Monday, 05 December 2011 14:14
Ninth Circuit Court Denies Policeman's Standing to Challenge SB 1070Written by Joe Wolverton, II, J.D.
Last Thursday, the often controversial Ninth Circuit Court of Appeals (occasionally derisively called the “Ninth Circus Court” for its untenable holdings) threw out a case brought by an Arizona police officer. The court ruled that the officer did not have standing to challenge the state’s strict anti-illegal immigration law, SB 1070.
The appellant, Martin Escobar, is a patrolman with the Tucson police department. He filed suit last year claiming that he was “mandated to enforce SB 1070” and therefore he had standing sufficient to proceed with his complaint.
Simply put, "standing" is a legal concept wherein the party bringing the suit proves to the court that he has “connection to and harm from the law or action challenged to support that party's participation in the case.”
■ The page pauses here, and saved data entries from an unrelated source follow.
Computed values

Al₅N₂P₂As (space group R3m), uniaxially strained by -2% along [1-100] by hybrid DFT (HSE06) -> density of states within about 0.2 eV of the Fermi level 0.018 states/eV per atom, energy relative to the unstrained cell 2.776 meV/atom, uniaxial stress, positive in tension -2.769 GPa
chalcopyrite copper indium telluride, under biaxial strain of -1.5% in the (110) plane, other dimensions fixed by GLLB-SC -> calculated band gap 0.77 eV [expt.: unstrained CuInTe2 (chalcopyrite, I-42d): band gap = 0.95 eV (298 K)]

At the SOGGA level, Sn3Ge2Se10 in P-3m1 shows a density of states within about 0.4 eV of the Fermi level of 0.333 states/eV per atom.

At the optB86b-vdW level, rhombohedral Nb1 Se12 Y6 in R-3, no. 148 shows a density of states within about 0.4 eV of the Fermi level of 0.498 states/eV per atom.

formula, symmetry, functional, result
NiAuTe, P1, r²SCAN+rVV10, calculated electronic band gap 0.00 eV
Ba2Fe3O8, "I-42m, #121", hybrid DFT (HSE06), net spin moment 0.00 Bohr magnetons per atom
Zn3Mn2V5, "Pmmm, #47", DFT (r2SCAN), enthalpy of formation -0.11 eV atom⁻¹
double perovskite strontium aluminum tantalate, -, hybrid DFT (HSE06), calculated electronic band gap 5.23 eV
CuYLa2O5, "Pmmm, #47", DFT (r2SCAN), D_calc 5.86 g/cm³; E_hull (compound itself excluded from the hull) 217 meV/atom; E_coh per atom 6.35 eV atom⁻¹
NiIr2O5, Cmc21, r²SCAN+U, atomic volume 10.4 Å^3/atom
Sc2LiO3, "Immm, #71", DFT (r2SCAN), net spin moment 0.00 Bohr magnetons per atom
Pb2F3, "Pm, #6", r²SCAN+rVV10, atomic volume 17.4 Å^3/atom
RuAg4O5, "P-1, #2", DFT (r2SCAN), atomic volume 13.7 Å^3/atom
L12 Co3V, -, DFT (r2SCAN), enthalpy of formation -0.04 eV atom⁻¹
PtRh3Co12, "Imm2, #44", revTPSS, D_calc 10.95 g/cm³; density of states at the Fermi level 0.85 per eV per atom
ZnGeSb2, "Pna2_1, #33", r²SCAN+rVV10, atomic volume 28.1 Å^3/atom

First-principles data

InGaZnO4 [P2/m], Al on Zn's site next to a vacancy of In, Ga and Zn ordered in rows, charge -1, spin 1/2, on the In site with 6 O at a mean 2.19 Å, about Cs symmetry, nucleus: In with 6 O at 2.15 to 2.22 Å, 3.83 Å from the atom with the most spin by DFT-HSE06 (remark: the isotropic part lacks core polarization) -> ¹¹⁵In isotropic hyperfine constant -2.22 MHz, ¹¹⁵In dipolar hyperfine coupling T (A∥ = A$_{iso}$ + 2T) 0.39 MHz
amorphous SiO2 with 1.4 free OH per nm², etch step (*O)3Si(OH) + HF(g) → (*O)2SiF(OH) + *OH (HF breaking the Si-O back bond), at the Si that starts bonded to O at 1.62, O at 1.64, O at 1.64 and O at 1.66 Å, whose 1.64 Å bond breaks, 1.45 nm² cell by r²SCAN+rVV10 (remark: this method missed its lab check on barriers; a lower adsorbed state, with the proton already passed, may exist; one patch of a glass that a learned potential made; one site of one small amorphous model; the surface is metastable, as it has a lower form) -> E(TS) − E(adsorbed reactants) 1.06 eV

First-principles data

| compound | symmetry | system | functional | work function [eV] |
|---|---|---|---|---|
| HfNiSi₂ | Pmn2₁ | (100) surface plane, film 7.7 angstroms in thickness | DFT (PBE) | 4.14 |
| PdGe | - | (001) film, about 10 Å thick, with Al for the outermost Ge | DFT (PBE) | 4.06 |
| RuNiSi₄ | P4/mmm | (101) surface plane, film 9.5 angstroms in thickness | DFT (PBE) | 5.03 |
| Ta₂NbSi₆ | C222 | (001) surface plane, film 6.6 angstroms in thickness | DFT (r2SCAN) | 4.23 |
| Ni₂TlS₂ | - | (101) film, approx. thickness 7 Å, Te instead of the outermost S | DFT (r2SCAN) | 4.41 |
| Co | - | (001) film, about 10 Å thick, with Ir for the outermost Co | DFT (PBEsol) | 5.53 |
| TiSi | Cmmm | (100) surface plane, film 5.4 angstroms in thickness | DFT (PBE) | 3.88 |
| PbSi₉ | R3m | (11-20) surface plane, film 7.9 angstroms in thickness | DFT (PBE) | 4.56 |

LDA predicts that NiAgCu2 (I-4m2) has a DOS within ~0.2 eV of E_F of 0.461 states/eV per atom and an average v_F of 5.937 10⁵ m/s.
PBEsol gives intermetallic PdSn4 (Ccce, No. 68) a DOS within ~0.2 eV of E_F of 0.322 states/eV per atom.
LDA gives ordered Ga0.5Al0.5 (R-3m, No. 166) a DOS within ~0.2 eV of E_F of 0.409 states/eV per atom and an average v_F of 13.77 10⁵ m/s.
r²SCAN gives TaNbS8 (P422) a DOS within ~0.2 eV of E_F of 0.209 states/eV per atom.
PBE predicts that Nb2CN (R-3m, No. 166) (-0.8% strain applied along the [0001] axis) has a DOS within ~0.2 eV of E_F of 0.311 states/eV per atom, an average v_F of 7.199 10⁵ m/s, an energy difference ΔE with respect to the unstrained lattice of 0.877 meV/atom and a σ_uniaxial (tensile > 0) of -3.175 GPa.
r²SCAN predicts that Ni3Cd3AlAs (Pmm2) has a DOS within ~0.2 eV of E_F of 0.353 states/eV per atom.
LDA (VWN) predicts that a 2D slab of AgF (silver fluoride) has a DOS within ~0.2 eV of E_F of 0.442 states/eV per atom.
r²SCAN predicts that Co2ZrSi2 (cobalt zirconium silicide) (I4/mmm, No. 139) (+1.5% strain applied along the [001] axis) has a DOS within ~0.2 eV of E_F of 0.419 states/eV per atom.
LDA predicts that Ti4ZnSnN2 (titanium zinc tin nitride) (P-6m2, No. 187) has a DOS within ~0.2 eV of E_F of 0.559 states/eV per atom.
r²SCAN predicts that intermetallic Re2CoGa (Fm-3m, No. 225) (lattice parameters set to Fe2CoGa values) has a DOS within ~0.2 eV of E_F of 1.032 states/eV per atom, an average v_F of 2.887 10⁵ m/s, a DOS spin polarization near E_F of -54.09 % and a maximum spin magnetic moment on a single atom of 0.980 μB.
revPBE gives intermetallic CaZn2Cu3 (Cmmm, No. 65) (+1.5% strain applied along the [100] axis) (remark: doubtful: the k-mesh, or the interpolation on it, may be too coarse) a DOS within ~0.2 eV of E_F of 0.450 states/eV per atom.
PBE gives TiCoGa5 (P4/mmm) a DOS within ~0.2 eV of E_F of 0.420 states/eV per atom.
LDA predicts that BiFeO3 (bismuth iron oxide) (R3c, No. 161) (+2% biaxial (10-10) strain at constant perpendicular cell length) has a DOS within ~0.2 eV of E_F of 0.668 states/eV per atom, a DOS spin polarization near E_F of -62.62 %, a maximum spin magnetic moment on a single atom of 2.284 μB and a mean in-plane stress σ_∥ (positive = tensile) of 5.452 GPa. In experiments on unstrained BiFeO3 (perovskite, R3c), the ordered moment is 3.7 μB (for Fe, neutron diffraction).
SCAN predicts that Ca6AuSiN2 (Fm-3m, No. 225) has a DOS within ~0.2 eV of E_F of 0.568 states/eV per atom.
AM05 gives intermetallic TaTi2Al6 (C222, No. 21) a DOS within ~0.2 eV of E_F of 1.082 states/eV per atom.
PBEsol predicts that intermetallic Co4MgPb (P-6m2, No. 187) (P = 10 GPa) has a DOS within ~0.2 eV of E_F of 1.669 states/eV per atom, a DOS spin polarization near E_F of -63.04 % and a maximum spin magnetic moment on a single atom of 1.333 μB.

Computed values

TbCuS2 (space group P21/c) | HSE06 (remark: 4f levels left out) | theoretical least direct gap: 2.18 eV
Ca1 Ge2 S2 (space group P-3m1, #164) | r²SCAN with spin-orbit coupling | band gap by r2SCAN with spin-orbit coupling: 0.00 eV
scandium oxyfluoride (space group P-6m2, #187) | r2SCAN | bulk modulus: 131 GPa
zinc oxide (space group Fm-3m, #225), temperature: 300 | Boltzmann equation in PET-MAD, on a structure that the potential relaxed and DFT didn't | mean lattice thermal conductivity at 300 K by the Boltzmann equation in a learned potential: 10.97 W/(m K) | lattice thermal conductivity in its best direction at 300 K by the Boltzmann equation in a learned potential: 10.97 W/(m K) | lattice thermal conductivity in its worst direction at 300 K by the Boltzmann equation in a learned potential: 10.97 W/(m K) | ratio of the best direction's lattice thermal conductivity to the worst's at 300 K by the Boltzmann equation in a learned potential: 1.00 | mean lattice thermal conductivity with one isotope of each element at 300 K by the Boltzmann equation in a learned potential: 11.13 W/(m K) | mean width of the phonons, as a share of their frequency, at 300 K by the Boltzmann equation in a learned potential: 5.87 %; vs observed: ZnO (hexagonal, P63mc): thermal conductivity 54 W/(m K) (300 K, mean over crystal axes)
Ga1 Ge2 Sn2 (space group I-4, #82) | r²SCAN+rVV10 | shear modulus: 20 GPa | Young's modulus: 53 GPa
Cr1 O6 Ta1 Ti1 (space group P42nm, #102), gap: HSE06, wavelength: 193, thickness: 500 | r²SCAN with independent particles and HSE06's gap | absorption coefficient at 193 nm: 77.08 per μm | limiting solar efficiency of a film 500 nm thick: 0.3 % | electronic permittivity by independent particles: 5.16 | Abbe number: 21.9
F1 I1 O1 Sn2 (space group P21/c, #14) | r2SCAN | net magnetic moment: 0.00 μB/atom
Ta7 Ti3 (space group P2/m, #10) | PBEsol | shear modulus: 47 GPa | Young's modulus: 130 GPa
Nb1 O4 Sb1 (space group Pna21, #33) | HSE06 | volume: 13.7 Å³/atom; vs observed: volume 13.47 Å³/atom (diffraction)
Ta2V4O9 (space group C2/c) | r²SCANh | net magnetic moment: 0.00 μB/atom
Cu3 Mn1 (space group P63/mmc, #194) | r2SCAN | density: 8.26 g/cm³ | energy above competing phases: 35 meV/atom | cohesive energy: 3.74 eV/atom | states at Fermi level: 0.40 per eV per atom
Ag1 Al1 Mg2 S4 (space group Pmn21, #31) | r2SCAN | theoretical least direct gap: 3.29 eV
Tl8CaO5 (space group R-3m), carriers: both | HSE06 with spin-orbit coupling where it matters | mean electron effective mass: 0.57 m_e
Ti2InC MAX phase | r2SCAN | shear modulus: 107 GPa | Young's modulus: 254 GPa
low-temperature LaIr2Si2 | r2SCAN | volume: 17.7 Å³/atom; vs observed: volume 17.18 Å³/atom (diffraction)
Fe3 Ni1 Sb12 Yb1 (space group R-3, #148) | r2SCAN | bulk modulus: 92 GPa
First-principles data

## Ti3C2As in P6_3/mmc, hexagonal
linear response in r²SCAN results
electron-phonon coupling constant: 0.86

## Y2CaTe4 in C2/m, monoclinic
r2SCAN results
K_0: 30 GPa

## perovskite CrSmO3
r²SCAN+U results
remark: 4f moments left out
maximum local magnetic moment: 2.38 Bohr magnetons
volume magnetization μ_0M: 0.00 T
min(E_non-FM) − E_FM: -37 meV per magnetic atom

## Ag2CdGeS4 in Pmn21
r2SCAN results
volume per atom: 23 Å³/atom

## AlNd3O6 in Cmc2_1, orthorhombic
r2SCAN results
K_0: 139 GPa

## Pd3Sc2Y in P4/mmm, tetragonal
Meep, on r²SCAN results
contrast for dense lines and spaces on the mask: 93.0 %
best focus (BF) difference between two pitches on the photomask: 10.0 nm

## Hg3SeS2 in Cc
HSE06 results
calculated direct band gap: 0.15 eV
calculated E_g^SOC: 0.11 eV
crystallographic density D_x: 7.61 g/cm3
decomposition energy (negative if stable): 3 meV/atom

## La2ZnIrO6 in P21/c, gap: own
r²SCAN, with independent particles results
thickness needed to block 193 nm light to OD 3: 86 nm
n_film(193 nm): 2.39
imaginary part of the film's refractive index at 193 nm: 1.21

## defect chalcopyrite CdGa2Te4 in I-4
r²SCAN+rVV10 results
aa component of the lattice thermal conductivity tensor at 300 K (BTE with r2SCAN force constants): 3.32 W/(m·K)
r2SCAN lattice thermal conductivity κ_L in the b direction at 300 K from the phonon Boltzmann equation: 3.32 W/(m·K)
lattice thermal conductivity along the c axis at 300 K (BTE, r2SCAN): 3.84 W/(m·K)
mean free path above which phonons carry half of the heat at 300 K (Boltzmann transport, r²SCAN): 76.8 nm
Tr(κ_L)/3 of the isotopically pure material at 300 K (BTE, r2SCAN functional): 3.55 W/(m·K)
Γ_4ph/Γ_total of heat-carrying phonons at 300 K (r2SCAN, BTE): 10.0 %

## Nb4TiC4 in C2/m, monoclinic
r2SCAN results
crystallographic density D_x: 7.14 g/cm3
decomposition energy (negative if stable): -16 meV/atom
cohesive energy of the solid: 7.53 eV/atom
density of states at the Fermi level: 0.28 per eV per atom

## (121) HgMgGe2P4 surface in I-4, tetragonal
r2SCAN results
surface formation energy: 0.8 J/m²

## Nb2ZnBa3O9 in P-3m1, trigonal
r2SCAN results
volume per atom: 14 Å³/atom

Escobar defended the sufficiency of his standing by explaining that "if he refuses to enforce the Act, he can be disciplined by his employer," and if he does enforce it, he "can be subject to costly civil actions" for "deprivation of civil rights of the individual against whom he enforces the Act."
The Court of Appeals was not persuaded, and it ruled against Escobar's assertion of standing. As a result of its holding in the Escobar case, the Ninth Circuit upheld the decision of the lower court dismissing the suit.
A second prong of Officer Escobar’s argument for standing in the case was also rejected by the court. In his appeal, Escobar had asserted that as a man of Hispanic descent he was subject to the law and thus was suffering harm as the result of its application.
The court held that in making this claim, Escobar "alleged insufficient facts" to show injury based on this claim and that "mere conclusory allegations" are not enough to show injury.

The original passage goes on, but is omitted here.